## Text for analysis
Permutations with Indistinguishable Objects¶

The number of different permutations of $n$ objects, where there are $n_1$ indistinguishable objects of type $1$, $n_2$ indistinguishable objects of type $2$, … , and $n_k$ indistinguishable objects of type $k$, is $\(\frac{n!}{n_1! n_2! ⋯ n_k!}$\)

Distributing Objects into Boxes¶

Distinguishable Objects and Distinguishable Boxes The number of ways to distribute $n$ distinguishable objects into $k$ distinguishable boxes, so that $n_i$ objects are placed into box $i$, $i = 1, 2, … , k$, is equal to $\(\frac{n!}{n_1! n_2! ⋯ n_k!}$\)

Indistinguishable Objects and Distinguishable Boxes The number of ways to distribute $r$ indistinguishable objects into $n$ distinguishable boxes is equal to $\(C(n + r − 1, r) = C(n + r − 1, n − 1)$\)

## Task to carry out
In one to three sentences, please explain what $n_1$, $n_2$, … , $n_k$ stand for in the text on permutations and distributing objects into boxes, first under "Permutations with Indistinguishable Objects" and then under "Distinguishable Objects and Distinguishable Boxes".

## Supplied data
Relaxed structures from a DFT study of an adatom of F on free-standing monolayer arsenene (buckled honeycomb)

They can include metastable forms and reference structures, such as a clean host or a free molecule. Learned potentials proposed many of the starting structures, and made any amorphous part.

A slab (As72F, charge +2, net moment 1 μB), relaxed in r2SCAN+rVV10:
73
Lattice="21.371 0 0 -10.6855 18.5078 0 0 0 17" pbc="T T F"
As 0.003 0.254 7.243
As -8.684 15.302 7.236
As 8.693 15.304 7.242
As 3.607 0.028 7.414
As 17.768 0.031 7.405
As 10.691 12.293 7.42
As 14.226 0.001 7.545
As -1.784 3.156 7.543
As -7.063 12.296 7.524
As -5.271 15.4 7.514
As 5.286 15.399 7.529
As 7.152 0.001 7.553
As 5.354 3.113 7.589
As 8.909 3.094 7.594
As 12.466 3.095 7.579
As 16.024 3.116 7.556
As 1.799 3.152 7.563
As 10.688 6.174 7.603
As 14.261 6.181 7.616
As 8.894 9.24 7.596
As 12.487 9.238 7.572
As 7.082 12.299 7.559
As -1.752 15.405 7.635
As 1.773 15.405 7.643
As 0.004 18.502 7.594
As -3.545 6.195 7.666
As 0.013 6.202 7.705
As 3.566 6.192 7.706
As 7.119 6.18 7.654
As -5.309 9.246 7.656
As 5.332 9.248 7.704
As -1.757 9.255 7.74
As -3.519 12.318 7.66
As 0.016 12.323 7.729
As 3.546 12.318 7.692
As 1.788 9.254 7.764
As 10.687 16.458 8.018
As 1.782 1.003 8.798
As 19.579 1.011 8.785
As 8.931 13.389 8.798
As 12.453 13.381 8.78
As -7.133 16.467 8.776
As 7.134 16.478 8.78
As 5.322 1.016 8.902
As 16.037 1.028 8.884
As 10.69 10.319 8.914
As 8.894 1.038 8.97
As 12.465 1.042 8.961
As -0.009 4.093 8.997
As 3.564 4.094 9.019
As 7.122 4.107 9.007
As 10.681 4.121 8.981
As 14.238 4.114 8.973
As 17.794 4.102 8.981
As 8.912 7.212 9.014
As 12.457 7.213 8.989
As 16.012 7.2 9.042
As 7.144 10.302 9.018
As 14.233 10.296 8.975
As -5.356 13.385 8.952
As 5.359 13.396 8.986
As -3.572 16.469 8.957
As -0.004 16.474 9.017
As 3.567 16.479 8.963
As -1.793 7.193 9.106
As 1.779 7.193 9.131
As 5.352 7.199 9.092
As -3.577 10.295 9.084
As -0.006 10.295 9.148
As 3.571 10.299 9.125
As -1.791 13.388 9.071
As 1.784 13.393 9.088
F 10.691 16.456 9.764

A slab (As72F, charge +1), relaxed in r2SCAN+rVV10:
73
Lattice="21.371 0 0 -10.6855 18.5078 0 0 0 17" pbc="T T F"
As 0 0.243 7.231
As -8.697 15.305 7.234
As 8.697 15.305 7.232
As 3.598 0.024 7.385
As 17.771 0.024 7.383
As 10.685 12.297 7.392
As -1.79 3.148 7.498
As 1.789 3.148 7.499
As 5.348 3.109 7.52
As 8.906 3.089 7.537
As 12.464 3.089 7.537
As 16.021 3.109 7.519
As 10.685 6.171 7.542
As 8.889 9.241 7.526
As 12.481 9.241 7.527
As -7.077 12.304 7.503
As 7.076 12.304 7.501
As -5.287 15.402 7.498
As 5.286 15.402 7.495
As -3.541 18.506 7.517
As 3.54 18.506 7.515
As -3.556 6.194 7.607
As -0.001 6.202 7.624
As 3.555 6.194 7.607
As 7.114 6.178 7.567
As 14.256 6.178 7.568
As -5.321 9.252 7.61
As 5.321 9.252 7.608
As -3.537 12.326 7.623
As 3.536 12.326 7.621
As -1.767 15.408 7.601
As 1.765 15.408 7.6
As -0.001 18.5 7.559
As -1.774 9.261 7.671
As 1.772 9.261 7.67
As -0.001 12.331 7.668
As 10.685 16.454 8.02
As 1.79 1.013 8.756
As 5.329 1.023 8.846
As 16.041 1.022 8.845
As 19.58 1.013 8.755
As 8.924 13.371 8.759
As 12.445 13.371 8.761
As -7.135 16.472 8.756
As 7.133 16.472 8.754
As 8.9 1.036 8.915
As 12.471 1.036 8.914
As -0.001 4.097 8.921
As 3.569 4.1 8.923
As 7.126 4.107 8.92
As 10.685 4.114 8.914
As 14.244 4.107 8.919
As 17.8 4.1 8.922
As 8.911 7.201 8.924
As 12.458 7.201 8.924
As 7.139 10.286 8.926
As 10.685 10.301 8.855
As 14.231 10.286 8.928
As -5.359 13.38 8.923
As 5.358 13.38 8.92
As -3.57 16.469 8.919
As 3.57 16.469 8.917
As -1.786 7.189 9.021
As 1.785 7.189 9.02
As 5.354 7.193 8.976
As 16.016 7.193 8.977
As -3.574 10.286 9.021
As 3.573 10.286 9.02
As -1.788 13.38 9.017
As 1.787 13.38 9.016
As 0 16.468 8.968
As 0 10.286 9.058
F 10.684 16.455 9.769

A slab (As72F, net moment 1 μB), relaxed in r2SCAN+rVV10:
73
Lattice="21.371 0 0 -10.6855 18.5078 0 0 0 17" pbc="T T F"
As 7.114 0.009 6.949
As 10.689 0.009 6.931
As 14.242 6.162 6.931
As 17.812 6.153 6.931
As -1.772 9.244 6.888
As 1.797 9.246 6.937
As 16.024 9.248 6.889
As -3.559 12.337 6.866
As 0.014 12.336 6.887
As 14.243 12.329 6.914
As -8.782 15.352 6.901
As -5.337 15.431 6.913
As -1.777 15.43 6.888
As 1.796 15.43 6.93
As 14.269 0.005 7.003
As 5.329 3.08 7.016
As 8.896 3.092 6.961
As 12.467 3.085 6.956
As 16.036 3.065 7.003
As 19.599 3.056 7.049
As 0.01 6.145 6.972
As 3.564 6.157 6.992
As 7.121 6.172 6.989
As 10.675 6.173 6.961
As 5.355 9.26 6.993
As 8.903 9.269 7.017
As 12.454 9.258 6.951
As 3.589 12.343 6.972
As 5.373 15.431 7.048
As 3.52 0.019 7.064
As 1.769 3.046 7.097
As 7.152 12.369 7.098
As 10.649 12.365 7.066
As 7.153 18.492 7.196
As 8.943 15.468 7.355
As 10.666 18.455 7.355
As -3.559 10.285 8.243
As -1.781 13.364 8.242
As 8.908 1.023 8.312
As 12.452 1.03 8.329
As 10.685 4.113 8.326
As 14.239 4.125 8.329
As -1.788 7.21 8.292
As 1.776 7.208 8.335
As 12.473 7.197 8.313
As 16.029 7.205 8.281
As -0.007 10.287 8.267
As 3.551 10.282 8.335
As 14.266 10.271 8.289
As -5.332 13.361 8.258
As 1.767 13.368 8.292
As 12.506 13.387 8.338
As -7.122 16.407 8.337
As -3.543 16.442 8.288
As -0.006 16.448 8.281
As 5.363 1.014 8.377
As 15.987 1.052 8.439
As -0.016 4.136 8.412
As 3.569 4.126 8.402
As 7.13 4.112 8.357
As 17.801 4.136 8.358
As 5.34 7.2 8.359
As 8.909 7.193 8.358
As 7.116 10.27 8.403
As 10.709 10.272 8.378
As 5.315 13.371 8.412
As 3.538 16.448 8.357
As 1.832 1.05 8.559
As 19.547 1.116 8.583
As 8.912 13.314 8.559
As 7.027 16.445 8.582
As 10.585 16.511 8.89
F 9.45 17.164 10.134

A slab (As72F, net moment 1 μB), relaxed in r2SCAN+rVV10:
73
Lattice="21.371 0 0 -10.6855 18.5078 0 0 0 17" pbc="T T F"
F 8.905 16.843 6.862
As 8.904 15.54 8.113
As 0.055 0.08 8.405
As 17.754 0.081 8.405
As -8.862 15.388 8.436
As 5.3 15.388 8.435
As -1.781 3.132 8.544
As 3.574 0.023 8.577
As 14.235 0.024 8.577
As 1.799 3.103 8.629
As 16.01 3.103 8.629
As -3.56 12.33 8.63
As -0.002 12.33 8.63
As 3.565 12.311 8.616
As 14.244 12.311 8.617
As -5.328 15.421 8.586
As -1.781 15.424 8.627
As 1.766 15.421 8.586
As 7.13 0.009 8.653
As 10.679 0.009 8.653
As 5.351 3.096 8.701
As 8.905 3.093 8.728
As 12.458 3.097 8.701
As -3.569 6.182 8.656
As 0.007 6.182 8.656
As 3.571 6.172 8.712
As 14.238 6.172 8.713
As 1.785 9.246 8.677
As 5.343 9.231 8.711
As 8.905 9.24 8.746
As 12.466 9.23 8.712
As 16.024 9.246 8.678
As -1.781 9.253 8.66
As 7.159 12.31 8.661
As 10.651 12.31 8.662
As 7.128 6.168 8.758
As 10.681 6.168 8.759
As 7.176 16.446 9.64
As 10.632 16.446 9.641
As 19.59 0.998 9.789
As 1.76 1.006 9.939
As 16.049 1.006 9.939
As 5.345 13.411 9.93
As 12.464 13.411 9.932
As -7.161 16.441 9.893
As 3.599 16.441 9.892
As 5.327 1.004 10.018
As 12.482 1.004 10.018
As -0.014 4.096 9.98
As 17.823 4.096 9.981
As -1.781 7.195 10.028
As -3.559 10.29 10.027
As -0.003 10.29 10.026
As 3.557 10.294 10.044
As 14.252 10.294 10.046
As -5.353 13.374 9.974
As -1.781 13.368 9.997
As 1.791 13.374 9.973
As -3.572 16.441 9.995
As 0.01 16.441 9.994
As 8.905 1.008 10.054
As 3.548 4.1 10.06
As 7.119 4.097 10.109
As 10.69 4.097 10.109
As 14.261 4.1 10.061
As 1.771 7.197 10.058
As 5.334 7.196 10.11
As 8.904 7.193 10.138
As 12.475 7.196 10.111
As 16.038 7.197 10.059
As 7.112 10.281 10.088
As 10.697 10.281 10.089
As 8.905 13.229 10.092

A slab (As72F, net moment 1 μB), relaxed in r2SCAN+rVV10:
73
Lattice="21.371 0 0 -10.6855 18.5078 0 0 0 17" pbc="T T F"
As 10.705 0.001 6.944
As -3.544 6.148 6.939
As 14.257 6.156 6.948
As -5.331 9.24 6.903
As -1.756 9.237 6.896
As 1.814 9.238 6.946
As -7.112 12.32 6.93
As -3.544 12.33 6.878
As 0.03 12.329 6.897
As -8.771 15.346 6.928
As -5.32 15.424 6.925
As -1.76 15.422 6.899
As 1.812 15.421 6.941
As 7.132 0.002 6.96
As -1.758 3.052 7.05
As 5.348 3.073 7.024
As 8.914 3.084 6.976
As 12.483 3.078 6.972
As 16.049 3.059 7.013
As 0.028 6.139 6.976
As 3.582 6.15 7
As 7.139 6.164 7.004
As 10.693 6.166 6.981
As 5.373 9.251 7.006
As 8.92 9.26 7.035
As 12.47 9.25 6.97
As 3.605 12.333 6.983
As 3.597 18.505 7.013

## Reply
Under "Permutations with Indistinguishable Objects", $n_1$, $n_2$, … , $n_k$ are the numbers of indistinguishable objects of type $1$, type $2$, … , type $k$ among the $n$ objects. Under "Distinguishable Objects and Distinguishable Boxes", each $n_i$ is the number of objects placed into box $i$, for $i = 1, 2, … , k$, when $n$ distinguishable objects are distributed into $k$ distinguishable boxes.